If there is anything you would like to see. Games, stories, ect. Drop a comment here and I will try to accommodate.

Friday, May 29, 2015

New Beginnings


      Well much time has passed since last I laid fingers to keys and brought forth my adventures. My last great adventure which has cost me many a year and much of my sanity has finally come to an end so I turn once again to here a medium of which to post my thoughts and bring you once more my adventures.
       This post will be a relatively short update of my current situation. After the darkest of storms, better known as college, I find my self in temporarily calm seas. I find myself "educated" at least that is what the piece of paper says. I find myself looking toward new horizons and back at old potentials. I am currently looking for a new job. My current one is fine but I find that I am in need of employment that will at least cover health insurance. Hopefully such opportunity will soon arise but until then I act, cautiously trying to avoid disastrous illness as much has wrought my family in the past few years. A few years back shortly after this blog went silent I was in a car wreck that messed up my back and knees. These past few years have been hard but one must always persevere. I now have a degree....it's in English but tis a degree none the less.
       I hope to sharpen my writing skills once more upon this medium for the experience that it brings. I know few if any ever watched this and that is fine but I will try and continue to write. If I happen to brighten someones day in the process than that is good enough for me. If not then I am terribly sorry. Soon I hope to lean into new areas more open to the masses to try to bring happiness.

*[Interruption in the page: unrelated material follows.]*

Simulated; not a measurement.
{"formula": "ScHf3Pt2", "space_group": "Pmc2_1", "property": "relaxed structure and formation energy", "method": {"name": "r²SCAN", "program": "our DFT code", "known_error": "On alloys and other crystals with few anions or none in our tests, it missed measured formation enthalpies by 0.05 eV per atom and volumes by 1.5% on average. Its competing phases and elements may have used any of our builds. Put on one zero, their energies agreed within 0.13 meV per atom in nine of ten, but about one magnetic run in fifty ended in another state."}, "notes": ["A learned potential took the relaxation's first steps, and DFT finished it. No distortion of lower symmetry was looked for, except any that an order of spins or orbitals brings, so the crystal may be unstable against one.", "The values with spin–orbit coupling rest on a further run, with no atom moved. All the others leave it out. In our tests on six compounds, our DFT code and VASP differed by 0.01 eV per atom on average in the coupling's effect on the formation energy.", "The hull is built from a list of measured and predicted phases of these elements, in the same method. Most of those were relaxed by a learned potential and then loosely by DFT, which in a few left the potential's cell as it was.", "In our tests the cohesive energies of 22 transition metals missed by 0.4 eV per atom on average, and a compound carries its elements' errors in proportion.", "The states at the Fermi level are averaged over about 0.1 eV.", "A label such as Hf1 counts that element's sites, in the structure's order.", "The formation energy is relative to hcp Sc (ferromagnetic in r²SCAN, unlike the real metal; the moments lower that metal by about 40 meV per Sc atom), hcp Hf and fcc Pt.", "Our list of phases has no other structure of this formula, so none was compared."], "values": {"formation_energy_eV_per_atom": -0.923, "energy_above_hull_meV_per_atom": 0, "cohesive_energy_eV_per_atom": 6.67, "band_gap_eV": 0.0, "states_at_fermi_level_per_eV_per_atom": 0.48, "unenhanced_sommerfeld_coefficient_mJ_per_K2_per_mol_of_atoms": 1.13, "density_g_per_cm3": 13.28, "volume_Å3_per_atom": 20.23, "magnetic_order": "none", "formation_energy_with_spin_orbit_eV_per_atom": -0.937, "band_gap_with_spin_orbit_eV": 0.0, "states_at_fermi_level_with_spin_orbit_per_eV_per_atom": 0.51, "dimensions_of_bonding": 3, "is_polar": true, "nearest_neighbours_Å": {"Hf–Pt": 2.66, "Sc–Pt": 2.72}, "neighbours": {"Sc": "5 Pt (1 at 2.72, 2 at 2.97 and 2 at 3.32 Å), 8 Hf at 3.16 to 3.71 Å and 2 Sc at 3.46 Å", "Hf1": "4 Pt (1 at 2.66, 1 at 2.72 and 2 at 2.73 Å), 2 Sc at 3.16 and 3.37 Å and 6 Hf (2 at 3.19, 2 at 3.26 and 2 at 3.36 Å)", "Hf2": "4 Pt (1 at 2.66, 1 at 2.72 and 2 at 2.76 Å), 4 Hf (1 at 3.14, 2 at 3.36 and 1 at 3.43 Å) and 4 Sc (2 at 3.17 and 2 at 3.24 Å)", "Hf3": "6 Pt (3 at 2.70 to 2.94 and 3 at 3.33 to 3.72 Å), 8 Hf at 3.14 to 3.48 Å and 2 Sc at 3.71 Å", "Pt1": "8 Hf (6 at 2.66 to 2.94 and 2 at 3.33 Å) and 1 Sc at 2.72 Å", "Pt2": "5 Hf at 2.66 to 2.73 Å and 4 Sc (2 at 2.97 and 2 at 3.32 Å)"}, "lowest_mixture_of_other_formulas": [{"formula": "Hf2Pt", "space_group": "Fd-3m", "share_of_atoms": 0.5, "formation_energy_eV_per_atom": -0.846, "structure_is_by_analogy": true}, {"formula": "ScHfPt", "space_group": "Pnma", "share_of_atoms": 0.5, "formation_energy_eV_per_atom": -1.0, "structure_is_by_analogy": true}], "energy_above_that_mixture_meV_per_atom": 0}, "structure": {"cell": {"a": 4.569, "b": 8.095, "c": 6.563}, "sites": [["Sc", "2a", 0, 0.0678, 0], ["Hf", "2a", 0, 0.3315, 0.355], ["Hf", "2b", 0.5, 0.1656, 0.6702], ["Hf", "2b", 0.5, 0.4285, 0.021], ["Pt", "2a", 0, 0.3421, 0.7594], ["Pt", "2b", 0.5, 0.161, 0.2657]], "relaxed_in": "r²SCAN", "before_relaxation": {"source": "a calculated one from the Alexandria database", "space_group": "Pmc2_1", "cell": {"a": 4.575, "b": 8.132, "c": 6.577}, "sites": [["Sc", "2a", 0, 0.0671, 0], ["Hf", "2a", 0, 0.3306, 0.3548], ["Hf", "2b", 0.5, 0.1666, 0.6705], ["Hf", "2b", 0.5, 0.429, 0.0211], ["Pt", "2a", 0, 0.3432, 0.7601], ["Pt", "2b", 0.5, 0.1601, 0.2652]]}}, "notes_on_the_results": {"notes": ["The relaxed crystal is itself among the listed phases, one from Alexandria.", "No lower state came from starting with parallel or opposed spins."]}, "run_times": {"relaxation_and_ground_state": ["The learned potential PET-MAD, first guess at the structure, which DFT may not use (12 atoms): 10 s on 4 vCPUs (Intel Xeon).", "Our DFT code, r²SCAN single point, 8 runs (12 atoms): from 32 s (160 k-points, light settings) to 1.9 min (360 k-points) on 4 vCPUs (Intel Xeon), summing to 9.2 min.", "Our DFT code, r²SCAN single point, 5 runs (spin-polarised, light settings): from 18 s (12 atoms, 144 k-points) to 36 s (24 atoms, 72 k-points) on 16 vCPUs (AMD EPYC), summing to 2.3 min.", "Our DFT code, r²SCAN relaxation (12 atoms, 144 k-points, 6 steps): 17 s on 16 vCPUs (AMD EPYC).", "Our DFT code, r²SCAN single point with band energies (12 atoms, 200 k-points, bands at 176 k-points): 47 s on 16 vCPUs (Intel Xeon).", "Our DFT code, r²SCAN single point with density of states (12 atoms, 108 k-points, 864-point k-mesh for the density of states): 39 s on 16 vCPUs (Intel Xeon).", "Our DFT code, r²SCAN+SOC single point with density of states (12 atoms, 108 k-points, 864-point k-mesh for the density of states): 70 s on 16 vCPUs (AMD EPYC).", "Together these used 2.0 vCPU-hours."]}}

       Even though my days have been dark I have not stopped and always continue to move. I have many more video games under my belt than I had before and hope to once again start bringing back some reviews and adventures. As for me this evening brings back an adventure of old. We bring forth our armaments to fight the monovision menace. Iron Brigade was a game I played several years back and loved to death. It was fun and different from much of what I've played. The largest downside of the game was that it was possessed by the evil demon known as Games for Windows Live which would never allow me to connect properly to my friends. But the tides of battle always turn eventually and Double Fine finally got their game back and it now plays with Steam supported Multiplayer so fingers cross. Also for anyone interested it is on sale for but a few dollars on Steam right now so if you've never had the chance to play this gem I suggest jumping on it!